How the chain got its name: Sports Basement aims to sell “the best brands at basement prices.” Prosnitz, a Harvard MBA, has said that the goal was to offer quality items at great values and make shopping fun, not a chore. Today the store sells more in-line goods than not, but also offers samples, discontinued, remaindered and close-out products from top-tier brands at “basement” prices.
What makes it special: The stores are big, but unique. Most of the fixtures in the stores are custom built. Signs, racks and displays are made by hand in the retailer’s wood and metal shop. As the store count has grown, each individual location has retained a specialty feel. Sports Basement locations serve as a community center and a hangout for local athletes and groups who use the space daily for club meetings, to host potlucks, to start a workout or to pick up some tips at a speaker series event. Many store employees are local coaches, instructors, outdoor enthusiasts, teachers and students.

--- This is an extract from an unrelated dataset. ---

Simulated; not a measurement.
{"material": "amorphous SiO₂/largely crystalline HfO₂ with an oxide layer of 75% Rb and 25% Ga", "family": "dipole layers between amorphous silica and largely crystalline hafnia", "design": {"dopant": "Ga", "codopant": "Rb", "share": 75}, "added_cations_1e14_per_cm2": {"Ga": 1.81, "Rb": 5.44}, "method": "Learned potentials made this structure. NEP89 quenched the two films, and PET-MAD relaxed them, and then, with every mass set to 25 u, melted the middle of the stack at 5000 K, held it at 3200 K for 4.5 ps, cooled it to 1400 K in 9 ps and then to 100 K, and relaxed it. r²SCAN at 500 eV (PAW, Γ point, dipole correction) then relaxed it for up to 12 steps, towards 0.12 eV/Å. Atoms tagged 0 stayed where the potentials put them, and those tagged 2 moved as one body. The undoped stacks' and crystalline oxides' values were calculated beforehand in the DFT code, with the same PAW files. A threshold shift is the vacuum step of a blank, which is the same stack with a layer of HfO₂, less this stack's.", "check_against_measurements": "This method missed its check: for six elements, differences between mean shifts were 0.32 V off, where 0.25 was allowed and predicting no change gives 0.44. That supports a large change's direction, and not its size. The other quantities are unchecked. No measured shift was compared for Ga. No measured shift was compared for Rb.", "limits": "There is no silicon channel, gate metal or fixed charge, and the layer was put at the interface by hand. The potentials have no explicit long-range electrostatics. PET-MAD's energies favour large dipoles more than r²SCAN's do, so it probably exaggerates differences between layers. The slab's free faces can set its gap. The melt's height is fixed by an assumed volume for each oxide, which the added thickness mostly repeats.", "note": "This is one small glass. Its step scatters from glass to glass by 0.6 to 1.2 V, depending on the layer, so only the mean of many is a prediction. A state's shares are as the DFT code divides it among the atoms, and another division would give other shares.", "zero_of_the_shifts": "The blank only adds HfO₂ to HfO₂, which should shift nothing, yet its vacuum step lies 0.26 ± 0.05 V from that of the stack with no layer, for an unknown cause. So the zero of these shifts is unsure by about that much, and those from the blank were mostly more negative than the measured ones.", "threshold_shift_of_all_cells_V": {"mean": -1.394, "standard_error": 0.114, "cells": 125, "mean_from_the_stack_with_no_layer": -1.127}, "r2SCAN": {"vacuum_step_hafnia_less_silica_eV": 0.085, "slab_gap_eV": 4.036, "highest_filled_state_shares": {"O": 0.95, "Si": 0.01, "Hf": 0.03, "Rb": 0.01, "Ga": 0.0}, "lowest_empty_state_shares": {"O": 0.69, "Si": 0.2, "Hf": 0.01, "Rb": 0.08, "Ga": 0.01}, "threshold_shift_V": -1.862, "largest_force_left_eV_per_angstrom": 0.822, "dopants": {"Ga": {"effective_coordination_number": 4.43, "oxygen_bond_angstrom": 1.887, "share_of_its_oxygens_on_Si": 0.67, "share_of_its_oxygens_on_Hf": 0.33}, "Rb": {"effective_coordination_number": 6.26, "oxygen_bond_angstrom": 2.933, "share_of_its_oxygens_on_Si": 0.64, "share_of_its_oxygens_on_Hf": 0.45}}, "Si_O_Si_bridges": 43, "oxygens_on_one_Si": 10, "O_O_bonds": 0}, "structure_from_the_learned_potentials": {"cell_angstrom": [10.5, 10.5, 30.0], "elements": "O O Si O Si Si Si O O O O Si O O O O O O O Si O Si O Si O Si Si O O Si O Si O O O O O Si O O Si O Si Si O O Si O O O O Si Si O O O Si O Si O O O O O O O O Si O Si Si O O O O O Hf O O Hf Hf Hf O O Hf O O O O O Hf O O Hf Hf Hf Hf O O O O O Hf O Hf O O O Hf O O O O O O O Hf Hf Hf Hf Hf O Hf Hf O O O O O O Hf O O Hf O O O Hf O O Hf O O O Rb Ga O O Rb Rb Rb Rb O O O Rb O Ga", "tags": "10101110010010010110101010010010010000111011101000000100111001110110001011212111111121122221121212111121122121122222111111212111111121111221111111111111111111", "positions_angstrom": [[3.593, 1.234, 10.234], [4.858, 1.587, 7.879], [4.962, 6.716, 9.797], [4.294, 5.002, 6.957], [0.595, 3.016, 14.067], [4.71, 1.665, 11.405], [2.705, 5.087, 14.761], [9.667, 4.363, 6.362], [8.791, 8.791, 8.505], [4.377, 0.994, 12.802], [9.619, 6.216, 8.025], [8.195, 3.984, 6.982], [4.003, 5.819, 10.75], [8.882, 0.385, 5.41], [7.023, 5.058, 6.626], [10.135, 4.334, 10.207], [2.601, 3.229, 6.146], [10.451, 10.463, 14.102], [8.057, 2.899, 10.993], [2.325, 1.642, 6.246], [1.172, 4.438, 14.667], [7.65, 1.052, 6.256], [2.691, 6.65, 15.1], [9.894, 7.629, 8.761], [3.455, 4.923, 13.275], [5.708, 5.776, 7.214], [1.197, 8.036, 6.486], [2.009, 4.288, 11.224], [0.794, 8.129, 8.083], [0.125, 5.529, 6.931], [5.972, 7.481, 10.823], [8.999, 10.402, 8.511], [2.305, 1.253, 7.85], [6.47, 6.014, 13.03], [0.942, 1.291, 5.504], [7.701, 0.554, 7.808], [5.988, 5.991, 8.802], [3.509, 1.893, 8.756], [6.178, 1.178, 10.875], [0.056, 5.901, 12.272], [3.528, 4.572, 11.703], [0.524, 9.231, 5.633], [7.115, 6.582, 11.734], [0.913, 9.194, 14.156], [9.815, 2.436, 14.861], [8.339, 3.732, 8.579], [0.452, 4.503, 11.578], [3.242, 3.494, 8.766], [4.696, 9.592, 7.322], [5.389, 7.23, 6.552], [7.774, 2.646, 6.203], [4.857, 0.524, 6.621], [4.173, 8.086, 7.23], [7.8, 5.49, 10.678], [3.883, 7.493, 8.724], [3.593, 0.827, 5.638], [8.518, 4.162, 10.116], [3.671, 7.976, 19.854], [9.975, 7.37, 11.914], [1.544, 5.079, 7.591], [6.196, 0.616, 5.723], [8.164, 0.877, 12.638], [4.53, 3.306, 11.45], [10.299, 7.601, 10.327], [0.556, 6.672, 5.865], [8.819, 0.493, 10.057], [10.474, 3.342, 12.572], [10.387, 0.167, 5.99], [2.803, 8.039, 6.369], [2.924, 4.26, 7.361], [7.799, 1.309, 11.154], [10.269, 0.291, 7.601], [5.052, 2.774, 21.328], [8.583, 1.042, 21.786], [6.124, 4.527, 22.766], [8.171, 4.632, 18.203], [1.85, 6.274, 23.743], [5.022, 6.232, 21.32], [2.097, 6.159, 18.027], [1.437, 6.198, 19.989], [5.451, 7.139, 18.801], [3.867, 0.849, 17.772], [2.258, 2.625, 18.107], [8.618, 7.993, 21.743], [9.535, 1.025, 23.521], [7.64, 2.793, 20.203], [0.627, 0.611, 20.1], [6.123, 1.027, 22.773], [8.321, 2.775, 23.867], [3.179, 8.025, 23.704], [7.012, 6.28, 22.148], [5.514, 10.335, 17.737], [5.335, 5.244, 18.305], [1.85, 9.771, 23.746], [4.159, 8.015, 21.901], [7.013, 2.776, 22.148], [1.541, 2.553, 19.96], [8.319, 6.269, 23.863], [0.743, 8.146, 20.095], [9.859, 6.266, 19.43], [4.446, 7.656, 17.114], [2.465, 9.627, 17.909], [9.537, 4.526, 23.508], [2.406, 9.667, 13.66], [6.859, 3.18, 17.905], [3.175, 1.023, 23.694], [0.098, 2.767, 22.804], [7.606, 9.811, 20.234], [7.013, 9.777, 22.151], [8.508, 4.664, 21.756], [2.521, 6.335, 21.827], [8.318, 9.771, 23.874], [0.097, 6.273, 22.807], [0.097, 9.771, 22.816], [6.122, 8.027, 22.775], [0.81, 4.52, 24.58], [4.074, 4.497, 21.81], [4.142, 1.019, 21.858], [7.433, 10.011, 17.401], [9.173, 4.327, 19.827], [3.601, 4.233, 17.927], [10.082, 2.606, 19.2], [9.535, 8.025, 23.516], [8.734, 7.987, 19.638], [3.177, 4.527, 23.692], [7.206, 8.027, 18.016], [3.264, 0.93, 19.901], [2.644, 9.707, 21.874], [7.884, 10.365, 15.521], [4.852, 2.641, 18.029], [2.509, 7.735, 16.834], [5.083, 9.774, 21.368], [0.81, 1.025, 24.59], [8.994, 0.909, 19.761], [3.534, 0.87, 15.854], [7.866, 1.355, 18.098], [3.115, 4.504, 19.934], [1.849, 2.772, 23.741], [0.808, 8.02, 24.588], [9.275, 9.678, 18.46], [2.024, 9.621, 19.897], [7.136, 6.748, 20.139], [0.676, 4.392, 20.476], [2.552, 2.683, 21.846], [8.973, 5.304, 15.759], [3.093, 0.817, 14.14], [7.119, 3.236, 16.097], [3.517, 4.306, 15.902], [5.506, 8.19, 14.564], [0.769, 0.902, 11.417], [5.952, 3.483, 13.942], [0.433, 0.812, 16.838], [0.398, 8.321, 12.816], [1.862, 2.093, 13.75], [0.98, 8.54, 15.62], [2.824, 8.549, 11.25], [8.39, 7.583, 12.102], [8.877, 0.848, 14.352]]}, "structure_after_r2SCAN": {"cell_angstrom": [10.5, 10.5, 30.0], "elements": "O O Si O Si Si Si O O O O Si O O O O O O O Si O Si O Si O Si Si O O Si O Si O O O O O Si O O Si O Si Si O O Si O O O O Si Si O O O Si O Si O O O O O O O O Si O Si Si O O O O O Hf O O Hf Hf Hf O O Hf O O O O O Hf O O Hf Hf Hf Hf O O O O O Hf O Hf O O O Hf O O O O O O O Hf Hf Hf Hf Hf O Hf Hf O O O O O O Hf O O Hf O O O Hf O O Hf O O O Rb Ga O O Rb Rb Rb Rb O O O Rb O Ga", "tags": "10101110010010010110101010010010010000111011101000000100111001110110001011212111111121122221121212111121122121122222111111212111111121111221111111111111111111", "positions_angstrom": [[3.632, 1.185, 10.195], [4.858, 1.587, 7.879], [4.956, 6.713, 9.775], [4.294, 5.002, 6.957], [0.802, 3.018, 14.041], [4.792, 1.54, 11.33], [2.895, 5.086, 14.579], [9.667, 4.363, 6.362], [8.791, 8.791, 8.505], [4.495, 0.838, 12.716], [9.619, 6.216, 8.025], [8.195, 3.984, 6.982], [4.048, 5.67, 10.599], [8.882, 0.385, 5.41], [7.023, 5.058, 6.626], [10.139, 4.302, 10.202], [2.601, 3.229, 6.146], [10.391, 10.485, 14.183], [8.069, 2.875, 11.002], [2.325, 1.642, 6.246], [1.356, 4.501, 14.538], [7.65, 1.052, 6.256], [2.97, 6.668, 14.83], [9.894, 7.629, 8.761], [3.568, 4.905, 13.081], [5.708, 5.776, 7.214], [1.197, 8.036, 6.486], [2.049, 4.19, 11.121], [0.794, 8.129, 8.083], [0.125, 5.529, 6.931], [5.949, 7.422, 10.861], [8.999, 10.402, 8.511], [2.305, 1.253, 7.85], [6.469, 5.937, 13.035], [0.942, 1.291, 5.504], [7.701, 0.554, 7.808], [5.988, 5.991, 8.802], [3.509, 1.893, 8.756], [6.261, 1.092, 10.803], [0.172, 5.887, 12.204], [3.589, 4.434, 11.552], [0.524, 9.231, 5.633], [7.112, 6.512, 11.741], [0.852, 9.227, 14.178], [10.131, 2.449, 14.932], [8.339, 3.732, 8.579], [0.513, 4.448, 11.539], [3.242, 3.494, 8.766], [4.696, 9.592, 7.322], [5.389, 7.23, 6.552], [7.774, 2.646, 6.203], [4.857, 0.524, 6.621], [4.173, 8.086, 7.23], [7.784, 5.449, 10.66], [3.883, 7.493, 8.724], [3.593, 0.827, 5.638], [8.526, 4.125, 10.125], [3.969, 7.783, 19.579], [9.998, 7.342, 11.912], [1.544, 5.079, 7.591], [6.196, 0.616, 5.723], [8.206, 0.902, 12.69], [4.619, 3.188, 11.39], [10.267, 7.603, 10.325], [0.556, 6.672, 5.865], [8.868, 0.485, 10.056], [10.586, 3.305, 12.571], [10.387, 0.167, 5.99], [2.803, 8.039, 6.369], [2.924, 4.26, 7.361], [7.86, 1.276, 11.195], [10.269, 0.291, 7.601], [5.408, 2.533, 21.013], [8.915, 0.806, 21.476], [6.479, 4.277, 22.447], [8.462, 4.118, 17.698], [2.205, 6.023, 23.424], [5.376, 6.003, 20.984], [2.474, 5.986, 17.742], [1.78, 5.928, 19.69], [5.774, 6.987, 18.519], [4.243, 0.692, 17.569], [2.674, 2.395, 17.854], [8.978, 7.727, 21.425], [9.89, 0.774, 23.202], [7.924, 2.516, 19.804], [1.017, 0.381, 19.885], [6.478, 0.776, 22.454], [8.676, 2.524, 23.548], [3.534, 7.775, 23.385], [7.367, 6.029, 21.829], [5.959, 10.297, 17.678], [5.553, 5.184, 17.972], [2.205, 9.52, 23.427], [4.518, 7.774, 21.613], [7.368, 2.525, 21.829], [1.904, 2.361, 19.703], [8.674, 6.018, 23.544], [1.067, 7.861, 19.828], [10.209, 5.946, 18.966], [4.761, 7.626, 16.866], [2.81, 9.492, 17.666], [9.892, 4.275, 23.189], [2.318, 9.736, 13.614], [7.33, 2.562, 17.496], [3.53, 0.772, 23.375], [0.453, 2.516, 22.486], [7.96, 9.548, 19.909], [7.368, 9.526, 21.832], [8.862, 4.354, 21.417], [2.881, 6.077, 21.516], [8.673, 9.52, 23.555], [0.452, 6.022, 22.488], [0.452, 9.52, 22.497], [6.477, 7.776, 22.456], [1.165, 4.27, 24.262], [4.44, 4.258, 21.514], [4.514, 0.773, 21.563], [7.798, 9.646, 17.262], [9.451, 4.05, 19.44], [3.941, 4.071, 17.64], [10.446, 2.348, 18.965], [9.89, 7.775, 23.198], [9.165, 7.652, 19.357], [3.532, 4.276, 23.374], [7.577, 7.686, 17.732], [3.626, 0.695, 19.635], [3.018, 9.464, 21.582], [8.03, 9.941, 15.392], [5.281, 2.523, 17.582], [2.808, 7.64, 16.628], [5.45, 9.524, 21.052], [1.164, 0.775, 24.271], [9.459, 0.571, 19.512], [3.935, 0.652, 15.64], [8.519, 0.983, 17.762], [3.423, 4.263, 19.64], [2.204, 2.521, 23.422], [1.163, 7.769, 24.269], [9.723, 9.321, 18.256], [2.368, 9.359, 19.638], [7.547, 6.396, 19.83], [0.962, 4.164, 20.188], [2.922, 2.46, 21.546], [9.118, 5.38, 15.403], [3.206, 0.767, 14.045], [7.532, 2.232, 15.585], [3.748, 4.255, 15.647], [5.912, 8.604, 14.346], [0.806, 0.686, 11.489], [5.96, 3.423, 13.941], [0.781, 0.713, 16.677], [0.353, 8.306, 12.852], [2.119, 2.166, 13.677], [1.116, 8.443, 15.553], [3.123, 7.73, 12.239], [8.405, 7.472, 12.132], [8.775, 1.0, 14.55]]}, "run_times": ["melt and quench of 2 cells with the learned potential PET-MAD, 64 runs (158 atoms): 2,617 to 5,335 s each on 4 vCPUs (AMD EPYC, Intel Xeon).", "r²SCAN relaxation, 125 runs (158 atoms): 124 to 1,173 s each on 16 vCPUs (AMD EPYC, Intel Xeon).", "HSE06 single point, 4 runs (158 atoms): 615 to 832 s each on 16 vCPUs (Intel Xeon)."]}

Key categories in the store: These stores are packed with gear, and they cover a lot of categories. Run, swim, triathlon, bike, camp/outdoor, travel street, snow, team and training are all key.
How it evolved: The Mission Bay store opened in 1998. The start-up cut costs everywhere it could, from handmaking fixtures and signs to scouring the street for secondhand couches to clean up and reuse. By 2003, Sports Basement had relocated its initial store into the former military commissary store in San Francisco’s Presidio. You can still see the old military grocery store’s Bakery and Fish sections at the Presidio store. The chain has kept expanding in the Bay Area, with its most recent location (store number 10) opening in December, 2018. Store locations include spaces that have been re-imagined — such as a former Fry’s Electronics store, a former video store, a former hardware store and a former ice rink, among others.
Basement pricing: In 2015, the store went all-in on a revamped ecommerce site. It sells a full-line of products online, though some products are in-store only. Buy online, pick up in store is offered. Online and in-store prices for loyalty members, aka Basementeers, are discounted even further. The Basementeers program was launched in 2016. For a $25 one-time fee for a lifetime membership, Basementeers get 10 percent off every item every time they shop and 10 percent of profits from the purchases go to a charity or school of the customer’s choosing. This program has benefitted more than 1,200 Bay Area charities and schools, according to the retailer.